Enforcing arbitral awards against states and state entities presents unique challenges in circumstances where the respondent does not voluntarily comply with the payment demand. This article describes those challenges and sets out pre-emptive measures designed to assist claimants in anticipating and overcoming them based on intelligent preliminary work combined with the implementation of effective cross-sectoral strategy throughout the process1.
Pre-emptive due diligence: the ‘Who’ of enforcement Who is the claimant?
Who is the claimant?
Going into a dispute with a state or state-owned entity will not usually be an arms-length affair but more likely a David against Goliath situation. Often it is after the arbitration award is issued that when the war really begins. Usually, a state will have vastly more resources at its disposal, a bigger wallet than individuals, and may employ bad faith tactics to dissuade creditors from seeking to monetise an award. The first aspect of due diligence is not legal but factual. A creditor should establish whether there are political considerations that might motivate a state to refuse payment. Readers may be familiar with the long running enforcement proceedings by IPCO (Nigeria) Ltd (“IPCO”), which sought in November 2004 to enforce an award of over £150M award against the Nigerian National Petroleum Corporation ("NNPC"), which has challenged the seizures in the UK on a variety of grounds including alleged fraud on the part of the creditors.2
In the similarly long-running case of Francesco Becchetti and others against Albania3, the claimant group obtained an ICSID award currently valued at over £125M after Becchetti’s television station (which was heavily critical of the Albanian government) was expropriated. After failing to annul the award, Albania continues to fight tooth and nail to prevent a pay-out, even threatening to leave the ICSID Convention as a final resort. In this case, part of the state’s actions included allegedly fabricating criminal charges against Becchetti for tax evasion, thereby threatening to make the aggrieved investor’s life difficult practically, from a travel perspective, even if his lawyers are successful in the civil enforcement action.
In these situations, it is crucial to obtain the correct and most cost-effective combination of investigative and public relations assistance, including carrying out ‘on the ground’ intelligence work to establish key pressure points designed to create leverage in the enforcement process. The legal battle, in such cases, can only deliver a limited result for the ‘persona non grata’ in enforcement proceedings.
A caveat emptor for claimants is that most intermediaries whose assistance is sought may claim to have the requisite experience and knowledge of the state or jurisdiction(s) in the matter, but often do not; the pre-enforcement due diligence involved in putting a claimant’s own legal teams to the test should never be underestimated.
Who is the respondent?
In tandem with carrying out due diligence on a claimant, it is wise to understand the opponent. Not all states are alike. As a first consideration, it is important to assess the state of solvency of a state and, by extension, a state entity. Does it have funds to satisfy an award? Assuming it is a developing state (where these concerns usually arise), is it on favourable terms with the World Bank, the IMF, the European Bank for Reconstruction and Development (amongst others) and can the legal team find the direct contact details for the country representatives responsible for meting out financial assistance that could be targeted with the enforcement action?
For instance, the financial health of a Kyrgyzstan which has limited oil and gas resources and depends on gold exports, remittances from Kyrgyzstanis working abroad and external state support (for example, from Russia) is very different to an oil-rich state. It may be useful to carry out desktop searches on bank loans due to the state, or export programmes to overseas partners (potentially other states) in which monies are due or undertake more extensive searches into assets held outside the country, in order to determine how long and how challenging the enforcement process will be.

-=-=-=-=-

— Task objective —
According to the article on enforcing arbitral awards against states, what did Albania threaten to do as a final resort?

— Records shown —

-=-=-=-=-

* Sr2Ga2TaSbO10 [P-1]: HSE06 hybrid DFT calculated band gap 4.83 eV
* BaPd<sub>3</sub>Au<sub>2</sub> [No. 191]: r2SCAN, from the Fermi surface average plasma frequency 3.70 eV
* Pr<sub>4</sub>Co<sub>2</sub>Sn<sub>5</sub> [No. 12], gap: HSE06, wavelength: 365, period: 100, width: 30, height: 150: r2SCAN, with independent particles thin-film refractive index (n) at λ = 365 nm 2.72, film extinction coefficient at 365 nm 2.43
* Ca<sub>2</sub>MnGaO<sub>5</sub> [No. 62]: r2SCAN meta-GGA heat of formation -2.66 eV atom⁻¹
* Zn<sub>3</sub>Se<sub>2</sub>S [No. 9]: r2SCAN meta-GGA largest principal value of the r2SCAN BTE lattice thermal conductivity tensor at 300 K 15.59 W m⁻¹ K⁻¹, r2SCAN isotope effect P = (κ<sub>pure</sub> − κ<sub>nat</sub>)/κ<sub>nat</sub> on the lattice thermal conductivity at 300 K 3.83 %
* Rb<sub>2</sub>MnCl<sub>6</sub> [No. 225]: r2SCAN meta-GGA (remark: without scattering by spins) r2SCAN-BTE κ<sub>l</sub> ∥ a at 300 K 0.76 W m⁻¹ K⁻¹, r2SCAN lattice thermal conductivity κ<sub>L</sub> in the b direction at 300 K from the phonon Boltzmann equation 0.76 W m⁻¹ K⁻¹, lattice thermal conductivity κ<sub>L</sub> in the c direction at 300 K from the phonon BTE with the r2SCAN functional 0.76 W m⁻¹ K⁻¹, κ<sub>L</sub> (avg., isotopically pure, 300 K, r2SCAN-BTE) 0.76 W m⁻¹ K⁻¹, largest principal value of the r2SCAN BTE lattice thermal conductivity tensor at 300 K 0.76 W m⁻¹ K⁻¹
* calcite-type AlBO<sub>3</sub>: r2SCAN0 calculated direct gap E<sub>g</sub>^dir 9.52 eV, D<sub>calc</sub> 3.67 g/cm^3, decomposition energy ΔE<sub>d</sub> (compound minus competing phases) 2 meV/atom
* kyawthuite (BiSbO<sub>4</sub>): r2SCAN meta-GGA mean sound velocity (Debye average) 2.98 km s⁻¹, maximum sound velocity over all directions 6.19 km s⁻¹, minimum acoustic velocity v<sub>min</sub> over all propagation directions 1.88 km s⁻¹, longitudinal acoustic impedance of the polycrystalline aggregate 39.2 MRayl, minimum lattice thermal conductivity at 300 K (Cahill model) 0.93 W m⁻¹ K⁻¹
* Zr<sub>5</sub>AlSn<sub>2</sub> [No. 140], (100) surface plane: DFT (PBEsol) E<sub>vac</sub> − E<sub>F</sub> 4.08 eV
* YInTe<sub>3</sub> [No. 160]: HSE06 hybrid DFT calculated band gap 0.64 eV
* BaCuSiTe<sub>3</sub> [No. 7]: r2SCAN+rVV10 r2SCAN-BTE κ<sub>l</sub> ∥ a at 300 K 0.50 W m⁻¹ K⁻¹, r2SCAN lattice thermal conductivity κ<sub>L</sub> in the b direction at 300 K from the phonon Boltzmann equation 0.48 W m⁻¹ K⁻¹, lattice thermal conductivity κ<sub>L</sub> in the c direction at 300 K from the phonon BTE with the r2SCAN functional 0.47 W m⁻¹ K⁻¹, Λ at κ<sub>cum</sub>/κ<sub>L</sub> = 0.5 (r2SCAN phonon BTE, 300 K) 21.4 nm, κ<sub>L</sub> (avg., isotopically pure, 300 K, r2SCAN-BTE) 0.49 W m⁻¹ K⁻¹, fractional four-phonon contribution to the inverse lifetime of heat-carrying phonons at 300 K from Boltzmann transport theory at the r2SCAN level 11.6 %
* SrCo2In9 [P6/mmm], (20-21) surface, no spin: DFT (PBEsol) surface energy 0.75 J m-2
* Cu<sub>2</sub>CdSiSeS<sub>3</sub> [No. 8]: phonons at Γ and the response to a field (r2SCAN) ε<sub>static</sub> as supplied to AMSET 9.9, effective energy of the polar optical phonons 27 meV
* In3AlSb4 [P-43m]: r2SCAN+rVV10 cell volume per atom 33.2 Å³/atom
* TlMn<sub>2</sub>S<sub>4</sub> [No. 10]: r2SCAN+U D<sub>calc</sub> 4.53 g/cm^3, decomposition energy ΔE<sub>d</sub> (compound minus competing phases) 112 meV/atom, total density of states (TDOS) at E<sub>F</sub> 0.41 per eV per atom
* Tm<sub>2</sub>CdIn<sub>5</sub> [No. 123]: r2SCAN meta-GGA cell volume per atom 23.5 Å³/atom
* AgIn<sub>3</sub>P<sub>2</sub>Te<sub>2</sub> [No. 115]: AMSET without the carriers' screening of phonons (r2SCAN's bands fitted to HSE06's, with spin-orbit coupling) Fröhlich scattering fraction for holes in the impurity-free crystal at 300 K 95 %, best-to-worst-axis S²σ ratio at 300 K from AMSET, at the hole concentration that maximises the best-axis S²σ 23.0, peak thermoelectric power factor (PF) for holes along the most favorable axis calculated with AMSET at 300 K 9.1 μW/(cm K²), AMSET electrical conductivity at 300 K for a hole concentration of 10¹⁹ cm⁻³ 148 S/cm, hole mobility at p = 10¹⁹ cm⁻³ and 300 K (AMSET) 92 cm2/V·s
* PbCd<sub>2</sub>O<sub>4</sub> [No. 74]: Boltzmann equation in the hybrid HSE06 off-diagonal fraction κ<sub>OD</sub>/κ<sub>L</sub> at 300 K from phonon Boltzmann transport at the HSE06 level 3.00 %, lattice thermal conductivity anisotropy ratio κ<sub>max</sub>/κ<sub>min</sub> at 300 K (BTE, HSE06) 1.25, HSE06-BTE phonon thermal conductivity at 300 K, minimised over all directions 8.51 W m⁻¹ K⁻¹, HSE06-BTE average phonon linewidth normalized by frequency at 300 K 2.30 %, average lattice thermal conductivity at 300 K from the Boltzmann transport equation (HSE06) 9.43 W m⁻¹ K⁻¹, orientation-averaged phonon thermal conductivity at 300 K for a crystallite size of 20 nm, calculated with the HSE06 hybrid functional 2.58 W m⁻¹ K⁻¹
* LuCuO2 [R-3m], temperature: 300, mass of: Lu, mass: 45.0: Boltzmann equation in r2SCAN, with Lu's mass set to 45 average lattice thermal conductivity at 300 K (BTE, r2SCAN) with the atomic mass of one element changed 21.72 W m⁻¹ K⁻¹, lattice thermal conductivity along the most conductive direction at 300 K (BTE, r2SCAN, atomic mass of one element changed) 25.71 W m⁻¹ K⁻¹, minimum over directions of the lattice thermal conductivity κ<sub>l</sub> at 300 K from r2SCAN Boltzmann transport with mass substitution on one element 19.72 W m⁻¹ K⁻¹, ratio of maximum to minimum directional lattice thermal conductivity at 300 K from the Boltzmann transport equation with r2SCAN and an altered atomic mass for one element 1.30, direction-averaged κ<sub>L</sub> at 300 K without isotope scattering (r2SCAN phonon BTE, modified atomic mass for one element) 22.41 W m⁻¹ K⁻¹, r²SCAN BTE mode-averaged phonon linewidth normalized by frequency at 300 K with mass substitution on one element 1.20 %
* MgAg<sub>4</sub>In [No. 12]: r2SCAN meta-GGA cell volume per atom 18.2 Å³/atom
* HfAg<sub>3</sub> [No. 59], (001) surface plane: r2SCAN meta-GGA surface energy 1.35 J m-2
* K<sub>4</sub>ZnAs<sub>2</sub> [No. 166]: r2SCAN+rVV10 largest principal value of the r2SCAN BTE lattice thermal conductivity tensor at 300 K 1.43 W m⁻¹ K⁻¹
* ordered In<sub>0.5</sub>Al<sub>0.5</sub>Sb [No. 115]: fully quasi-harmonic phonons in HSE06 (with r2SCAN's k-mesh correction) HSE06 fully quasi-harmonic mean linear CTE at 300 K 5.2 ppm/°C
* Na<sub>2</sub>AgP [No. 63]: HSE06 hybrid DFT calculated direct gap E<sub>g</sub>^dir 1.31 eV
* CoTaTe<sub>5</sub> [No. 63]: r2SCAN+rVV10 incompressibility 42 GPa
* Zr<sub>3</sub>Co<sub>3</sub>In [No. 63]: r2SCAN meta-GGA D<sub>calc</sub> 7.99 g/cm^3, decomposition energy ΔE<sub>d</sub> (compound minus competing phases) 135 meV/atom, cohesive energy 5.01 eV atom⁻¹, total density of states (TDOS) at E<sub>F</sub> 0.61 per eV per atom
* Hf<sub>4</sub>CN [No. 109]: r2SCAN+rVV10 calculated band gap 0.00 eV
* In<sub>2</sub>SnO<sub>4</sub> [No. 40]: TASK calculated difference between the minimum direct gap and the fundamental gap with the TASK functional 0.05 eV
* HfNiGa [No. 189]: r2SCAN meta-GGA cell volume per atom 15.2 Å³/atom
* Sc<sub>2</sub>PtGe [No. 11]: r2SCAN meta-GGA D<sub>calc</sub> 7.78 g/cm^3, decomposition energy ΔE<sub>d</sub> (compound minus competing phases) -25 meV/atom, cohesive energy 5.55 eV atom⁻¹, total density of states (TDOS) at E<sub>F</sub> 0.12 per eV per atom
* Ba<sub>5</sub>LaO<sub>6</sub> [No. 12]: r2SCAN meta-GGA cell volume per atom 20.4 Å³/atom
* RhAs<sub>2</sub> [No. 14]: HSE06 hybrid DFT calculated direct gap E<sub>g</sub>^dir 0.75 eV, calculated fundamental gap including spin–orbit effects 0.69 eV; vs experiment: optical gap 1.15 eV (300 K, direct)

-=-=-=-=-

— Task response —
Leave the ICSID Convention.